The House Rules Committee completed the rule for full House consideration of the National Defense Authorization Act of 2015 and ruled Rep. Jeff Denham's (R-Calif.) ENLIST Act amendment out of order, signaling a victory for anti-amnesty activists. Denham's amendment would have granted amnesty to illegal aliens who came to the country under a certain age and signed up to serve in the military. The committee also blocked two other amendments that would have granted special privileges to illegal aliens.
The fight started over a month ago when we first caught wind of a secret plan in the House, with the assistance of Majority Leader Eric Cantor (R-Va.), to include Denham's ENLIST Act in the original text of the NDAA. But under immense pressure from grassroots activists and Members of the House Armed Services Committee who opposed the amendment, its chairman, Rep. Buck McKeon (R-Calif.), kept it out of the original bill.

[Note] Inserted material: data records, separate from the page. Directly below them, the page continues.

Computed values

| crystal | symmetry | method | result | experimental value |
|---|---|---|---|---|
| rhombohedral K3(CO3)F | R-3c | hybrid DFT (HSE06) | calculated direct band gap 5.87 eV | - |
| rhombohedral Na3CoH6 | R-3 | hybrid DFT (HSE06) | calculated direct band gap 4.44 eV | - |
| cubic MgCuAs | F-43m | hybrid DFT (HSE06) | calculated direct band gap 0.14 eV | - |
| Ca2ZnWO6 | P21/c | hybrid DFT (HSE06) | calculated direct band gap 4.69 eV | - |
| orthorhombic Li3TiS3Br | Pmm2 | r2SCAN+rVV10 | calculated direct band gap 1.34 eV | - |
| Al4Te3SBr4 | P1 | hybrid DFT (HSE06) | calculated direct band gap 4.12 eV | - |
| tetragonal Ba2NF | I41/amd | hybrid DFT (HSE06) | calculated direct band gap 1.21 eV | - |
| LiGaF3 | P-1 | DFT (r2SCAN) | calculated direct band gap 5.75 eV | - |
| trigonal Li2MnN2 | P-3m1 | hybrid DFT (HSE06) | calculated direct band gap 2.57 eV | - |
| orthorhombic TiGeO4 | Cmcm | hybrid DFT (HSE06) | calculated direct band gap 3.36 eV | - |
| BeB2O4 | R-3 | hybrid DFT (HSE06) | calculated direct band gap 9.61 eV | - |
| monoclinic lanthanum orthoniobate | - | r2SCAN+rVV10 | calculated direct band gap 4.36 eV | band gap 4.35 eV (monoclinic fergusonite, powder, UV-vis diffuse reflectance) |
| rhombohedral Cs4ZnP2 | R-3m | hybrid DFT (HSE06) | calculated direct band gap 1.95 eV | - |
| rhombohedral LuInF6 | R-3 | hybrid DFT (HSE06) | calculated direct band gap 8.13 eV | - |
| triclinic Rb2InAlF6 | P-1 | hybrid DFT (HSE06) | calculated direct band gap 5.37 eV | - |
| hexagonal TlInSeS | P63/mmc | hybrid DFT (HSE06) | calculated direct band gap 1.51 eV | - |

Denham then pushed to have it offered as an amendment during the Armed Service Committee's markup of the bill, but again McKeon responded to grassroots pressure and made sure the amendment wasn't offered.
After the Armed Services Committee passed the NDAA without the amnesty provision, Denham pushed to offer his bill as an amendment on the House floor. But again, pressure from the grassroots on both Rules Committee Members and House Leadership forced the Committee Chairman, Rep. Pete Sessions (R-Texas) to rule the amendment out of order. The committee also ruled an amendment from Rep. Mike Coffman (R-Colo.) that would have allowed recipients of Pres. Obama's Deferred Action for Childhood Arrivals to enlist in the military out of order, as well as an amendment from Rep. Joaquin Castro (D-Texas) that would have allowed illegal aliens to enroll in the military academies.
While the House version of the National Defense Authorization Act will be amnesty-free, the Senate is still considering whether or not it should add Denham's bill to their version of the NDAA. Further, House Speaker John Boehner and Cantor have made clear that they support Denham's bill, and Boehner promised on Tuesday to have a floor vote on the legislation.
Boehner said the Defense bill is the wrong spot for the vote, calling it "inappropriate," but he didn't rule out a vote on stand-alone administration.
"There have been discussions about that, but no decisions," he said.Denham, who introduced the same proposal during last year's Defense authorization debate but yanked it in deference to colleagues, said he would "prefer" to see the issue taken up solo.
"That's not a discussion we have had yet but it certainly would be a willing compromise," he told reporters after the event. "I want a date certain of when a stand-alone bill would be" brought to the floor.